In February of this year, in the matter of Zurich American Ins. Co. v. Sony Corp. of America, et al., case number 651982/2011, the New York Supreme Court ruled in favor of Zurich American Insurance Co. and Mitsui Sumitomo Insurance Co. of America, finding that these general liability insurers had no duty to defend the Sony Corporation in connection with at least 55 underlying putative class-action lawsuits relating to the infamous April 2011 occurrence of unauthorized access of millions of online video game users’ personal information and credit card numbers from Sony’s PlayStation product.

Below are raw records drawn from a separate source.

Simulation summary

Cs2GeF2Br3Cl (Fmm2, orthorhombic) / DFT (PBEsol) (remark: doubtful: the cell and its end members may not have kept one structure) / alloy formation enthalpy from the I4/mmm parent compounds Cs2GeF2Cl4 and Cs2GeF2Br4 2.054 meV/atom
C2 Hf1 Ta1 (P-3m1) was studied in DFT (PBEsol), where its formation energy per atom equals -0.40 eV per atom.
Ti2YN (P63/mmc) was studied in PET-OMat-S (machine-learned potential), where its formation energy per atom equals -0.78 eV per atom.
Within DFT (PBE), ordered In0.5Ga0.5N (P3m1) (remark: doubtful: it includes the strain energy of another functional's geometry) is found to have a formation energy per atom of -0.08 eV per atom.
Within PET-OMat-S (machine-learned potential), Al2 Ir1 Pt1 (P4/mmm) is found to have a formation energy per atom of -0.94 eV per atom.
Within WC, TiWRuC (P-6m2) (remark: doubtful: it includes the strain energy of another functional's geometry) is found to have a formation energy per atom of -0.38 eV per atom.
N1 W1 Zr1 (P3m1) was studied in WC, where its formation energy per atom equals -0.77 eV per atom.
Within PBE+D3, In2PN (P-4m2) is found to have a formation energy per atom of 0.01 eV per atom.
Ge1 Hf2 (I4/mcm) was studied in PET-OMAD-S (machine-learned potential), where its formation energy per atom equals -0.72 eV per atom.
First-principles data

- In3SeF7 (P3m1), freestanding sheet, 1 layer: HISS (remark: doubtful) electron affinity 3.8 eV
- Sc4Pd2NiZn (R-3m), zinc-site cadmium, 1 in 4: r2SCAN lattice constant a 4.646 Å, lattice constant c 22.70 Å, mean distance from the doped site to its 14 nearest neighbours 3.072 Å, change in volume per atom 1.084 %
- chalcopyrite AgGaS2 (I-42d), Te substituting for Ag, 25% Te: LDA (remark: doubtful: the moment doesn't fit the electron count, so bands are partly filled on this k-mesh) net spin moment of the cell 0.771 μB, largest spin moment on one atom 0.217 μB
- MgPd2Cu (P4/mmm): r2SCAN lattice constant a 4.224 Å, lattice constant c 3.186 Å
- MnCo3 (R-3m): HLE17 density of states within about 0.4 eV of the Fermi level 0.945 states/eV per atom, spin polarisation near the Fermi level -75.65 %
- Hf2NbMo3 (R-3m), hafnium-site tantalum, 1 in 8: PBEsol density of states within about 0.4 eV of the Fermi level 0.633 states/eV per atom
- cassiterite (SnO2): r2SCAN volume 12 Å³ per atom; vs lab value: volume 11.92 Å³/atom (diffraction)
- HfTiMoNi (P4mm), (110) surface plane, 9.0 Å film: HSE06 work function 4.0 eV
- AcSCl (F-43m), chlorine-site iodine, 1 in 16: r2SCANh calculated widest gap near the Fermi level 4.277 eV, calculated gap between filled and empty levels 4.277 eV
- Zr5TaRu8Ga2 (P2/m): r2SCAN mean distance from Ga to its 14 nearest neighbours 2.926 Å
- BeGaAlTe4 (I-4), neutral aluminum-on-gallium antisite defect, 35-atom cell: r2SCAN mean outward shift of the defect site's first shell of neighbours -0.006 Å, largest shift of a host atom 0.010 Å
- BaAg2GeSeS3 (Cm): PBEsol formation energy -0.8 eV per atom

DFT results

| compound | space group | case | theory | remark | result |
|---|---|---|---|---|---|
| Fe3CoB4 | Pm, no. 6 | biaxial ε_∥ = -1.5%, (001) plane | DFT (PBE) | - | first-shell Co bond distance (max.) 2.146 Å; out-of-plane strain ε_⊥ for the (001) orientation 1.742 % |
| Fe4Co | Fmmm, no. 69 | uniaxial strain ε = -1.5% along [100] | DFT (PBEsol) | - | first-shell Co bond distance (max.) 2.415 Å; strain averaged over the two transverse directions 0.547 % |
| Cs2CoSe2 | Ibam, no. 72 | biaxial ε_∥ = +0.8%, (100) plane | DFT (PBEsol) | not the ground state | first-shell Co bond distance (max.) 2.404 Å; out-of-plane strain ε_⊥ for the (100) orientation -0.646 % |
| Co3Ni2Si10 | C2/m | -1.5% biaxial strain in the (001) plane | DFT (PBEsol) | - | first-shell Co bond distance (max.) 2.301 Å; out-of-plane strain ε_⊥ for the (001) orientation 1.469 % |
| WCo7 | Pmm2, no. 25 | biaxial ε_∥ = +1%, (100) plane | DFT (PBE) | - | first-shell Co bond distance (max.) 2.663 Å; out-of-plane strain ε_⊥ for the (100) orientation -0.796 % |
| RuCo4Si10 | C2/m, no. 12 | uniaxial strain ε = -0.75% along [010] | DFT (PBE) | - | first-shell Co bond distance (max.) 2.391 Å; strain averaged over the two transverse directions 0.279 % |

Zurich and Mitsui Sumitomo Insurance Co. both issued primary general liability policies to Sony that included coverage for “personal and advertising injury” defined in relevant part as follows:
“Personal and advertising injury” means injury including consequential bodily injury arising out of one or more of the following offenses:
* * *
Oral or written publication, in any manner, of material that violates a person’s right of privacy.
Zurich and Mitsui argued the above provision did not afford coverage for either a defense or indemnity in Sony’s favor in connection with the underlying complaints. Specifically, Zurich argued that “personal and advertising injury” coverage is limited to protect against the purposeful and intentional acts committed by the insured, not by third parties. Sony argued no such affirmative act requirement exists in the Zurich policy and its “act” was the alleged failure to properly secure its customers’ information.
Judge Jeffrey K. Oing ruled from the bench in favor of Zurich and Mitsui and found that while there was, in fact, a publication, coverage was only afforded to the extent Sony was responsible for the publishing and not, as was the case at hand, due to the actions of the third-party hackers. In so ruling, the court stated that to find otherwise would improperly expand the policies’ coverage grants.
The court memorialized its holding by court transcript filed on March 4, 2014. Note the following comments from Judge Oing:
We are talking about the internet now. We are talking about the electronic age that we live in. So that in itself, by just merely opening up that safeguard or that safe box where all of the information was, in my mind my finding is that is a publication. It’s done.
The question now becomes, was that a publication that was perpetrated by Sony or was that done by the hackers. There is no way I can find that Sony did that. As Mitsui’s counsel said, this would have been a totally different case if Sony negligently opened the box and let all of that information out. I don’t think we would be here today if that were the case. This is a case where Sony tried or continued to maintain security for this information. It was to no avail. Hackers got in, criminally got in. They opened up and they took the information.
February 21, 2014 Court Proceedings, 77:4-20.
Sony is widely expected to appeal the ruling. To the extent it does, the Sony case may be the first appellate decision to tackle this issue and will likely be cited by future policyholders or insurers moving forward on such issues.